The jury found that Walter Lian-Heen Liew (a/k/a Liu Yuanxuan); his company, USA Performance Technology Inc.; and Robert Maegerle conspired to steal trade secrets from DuPont. "The purpose of their conspiracy was to help those companies develop large-scale chloride-route titanium dioxide production capability in the PRC, including a planned 100,000-ton titanium dioxide factory in Chongqing. This case marks the first federal jury conviction on charges brought under the Economic Espionage Act of 1996," according to DOJ's news release.

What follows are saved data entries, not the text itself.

{"compound": "Fe2CuGe", "space_group": "P4/mmm", "method": "DFT-r2SCAN", "volume per atom [A^3/atom]": 12.3}
{"compound": "MgRh5Hg2B2", "space_group": "P4/mbm", "method": "DFT-r2SCAN", "volume per atom [A^3/atom]": 13.8}
{"compound": "HgC4F6", "space_group": "P-1", "experimental value": "volume = 13.73 Å³/atom (110 K, diffraction)", "method": "r2SCAN+D4", "volume per atom [A^3/atom]": 14.0}
{"compound": "Li21Nb3Rh2Te4", "space_group": "P4/nmm", "method": "DFT-r2SCAN", "volume per atom [A^3/atom]": 20.6}
{"compound": "BaB2C6", "space_group": "Fmm2", "method": "DFT-r2SCAN", "volume per atom [A^3/atom]": 13.4}
{"compound": "Lu2ReAl", "space_group": "Fm-3m", "method": "DFT-r2SCAN", "volume per atom [A^3/atom]": 20.0}
{"compound": "delafossite silver chromite", "experimental value": "volume = 11.90 Å³/atom (diffraction)", "method": "r2SCAN+U+rVV10", "volume per atom [A^3/atom]": 11.8}
{"compound": "K3HBr2", "space_group": "P-3m1", "method": "r2SCAN+rVV10", "volume per atom [A^3/atom]": 31.0}
{"compound": "(NO2F)(ClF5)", "space_group": "Cm", "method": "r2SCAN+rVV10", "volume per atom [A^3/atom]": 13.2}
{"compound": "Y3CuO6", "space_group": "P-1", "method": "r2SCAN+rVV10", "volume per atom [A^3/atom]": 12.7}
{"compound": "TiNbS6", "space_group": "Cm", "method": "r2SCAN+D4", "volume per atom [A^3/atom]": 19.0}
{"compound": "TiMoRe", "space_group": "P-3m1", "method": "DFT-PBEsol", "volume per atom [A^3/atom]": 14.9}
{"compound": "Cs3AgAuI5", "space_group": "Cc", "method": "r2SCAN+rVV10", "volume per atom [A^3/atom]": 42.0}
{"compound": "Re6CoGe", "space_group": "P-6m2", "method": "DFT-r2SCAN", "volume per atom [A^3/atom]": 14.0}
{"compound": "Cs2WS4 (cesium tetrathiotungstate)", "space_group": "P3m1", "experimental value": "Cs2WS4 (Pnma): volume = 33.20 Å³/atom (170 K, diffraction)", "method": "r2SCAN+rVV10", "volume per atom [A^3/atom]": 36.9}
{"compound": "NaMo6S8", "space_group": "P-3", "method": "DFT-r2SCAN", "volume per atom [A^3/atom]": 16.8}
{"compound": "LaMgPd", "space_group": "P-62m", "method": "DFT-PBEsol", "volume per atom [A^3/atom]": 23.1}
{"compound": "PaOs2", "space_group": "I-42d", "method": "DFT-r2SCAN", "volume per atom [A^3/atom]": 17.8}
{"compound": "Sc(CO3)F", "space_group": "Pmma", "method": "DFT-HSE06", "volume per atom [A^3/atom]": 13.0}
{"compound": "AgMgAuO4", "space_group": "Imma", "method": "DFT-r2SCAN", "volume per atom [A^3/atom]": 14.0}
{"compound": "Ba3Ge2N2", "space_group": "P21/m", "experimental value": "volume = 25.83 Å³/atom (diffraction)", "method": "r2SCAN+rVV10", "volume per atom [A^3/atom]": 25.6}
{"compound": "NaCaHF2", "space_group": "R-3m", "method": "DFT-r2SCAN", "volume per atom [A^3/atom]": 14.6}
{"compound": "NiAl3Ge", "space_group": "R-3m", "method": "DFT-r2SCAN", "volume per atom [A^3/atom]": 17.0}
{"compound": "HgAlS2", "space_group": "C2", "method": "r2SCAN+rVV10", "volume per atom [A^3/atom]": 23.6}
{"compound": "TiS2", "space_group": "P-3m1", "experimental value": "volume = 19.14 Å³/atom (diffraction)", "method": "DFT (LDA)", "volume per atom [A^3/atom]": 17.3}
{"compound": "K5Li5Sb2", "space_group": "R-3m", "method": "DFT-r2SCAN", "volume per atom [A^3/atom]": 40.2}
{"compound": "Ba2CrSe2Br2", "space_group": "I4/mmm", "method": "r2SCAN+rVV10", "volume per atom [A^3/atom]": 30.5}
{"compound": "LiPbTb3Te3", "space_group": "Pm-3m", "method": "DFT-r2SCAN", "volume per atom [A^3/atom]": 29.7}
{"compound": "ZrGa", "space_group": "I41/amd", "experimental value": "volume = 19.20 Å³/atom (diffraction)", "method": "DFT-r2SCAN", "volume per atom [A^3/atom]": 19.2}
{"compound": "CsHgSiTe3", "space_group": "P-1", "method": "r2SCAN+rVV10", "volume per atom [A^3/atom]": 36.6}
{"compound": "alpha-lanthanum disulfide", "space_group": "P21/c", "experimental value": "LaS2 (Pnma): volume = 22.93 Å³/atom (diffraction)", "method": "r2SCAN+rVV10", "volume per atom [A^3/atom]": 23.0}
{"compound": "Rb2CoH5", "space_group": "Cmcm", "method": "DFT-r2SCAN", "volume per atom [A^3/atom]": 16.1}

"Fighting economic espionage and trade secret theft is one of the top priorities of this office, and we will aggressively pursue anyone, anywhere, who attempts to steal valuable information from the United States," Haag said. "As today's verdict demonstrates, foreign governments threaten our economic and national security by engaging in aggressive and determined efforts to steal U.S. intellectual property. I commend the efforts of the women and men of the FBI and the IRS in protecting America's businesses and our national security."

"This is a case about lying, cheating, and stealing," said José M. Martínez, Special Agent in Charge for the IRS Criminal Investigation. "The defendants stole secrets, lied to the bankruptcy court, and cheated the IRS and creditors. In today's economic environment, it's more important than ever that the American people feel confident that everyone is playing by the rules and paying their fair share."

The defendants were charged in February 2012. The trial lasted seven weeks. Liew, 56, of Walnut Creek, Calif., was convicted of conspiracy to commit economic espionage, conspiracy to commit theft of trade secrets, attempted economic espionage, attempted theft of trade secrets, possession of trade secrets, conveying trade secrets, conspiracy to obstruct justice, witness tampering, conspiracy to tamper with evidence, false statements, filing false tax returns, false statements in bankruptcy proceedings, and false oath in bankruptcy proceedings. His company was found guilty of conspiracy to commit economic espionage, conspiracy to commit theft of trade secrets, attempted economic espionage, attempted theft of trade secrets, possession of trade secrets, conveying trade secrets, and conspiracy to obstruct justice.

"Liew was aware that DuPont had developed industry-leading TiO2 technology over many years of research and development and assembled a team of former DuPont employees, including Robert Maegerle, to assist him in his efforts to convey DuPont's TiO2 technology to entities in the PRC," according to DOJ. "Liew executed contracts with state-owned entities of the PRC for chloride-route TiO2 projects that relied on the transfer of illegally obtained DuPont technology. Liew, Maegerle, and USAPTI obtained and sold DuPont's TiO2 trade secret to the Pangang Group companies for more than $20 million."

Maegerle, 78, was a DuPont engineer from 1956 to 1991, according to the agency.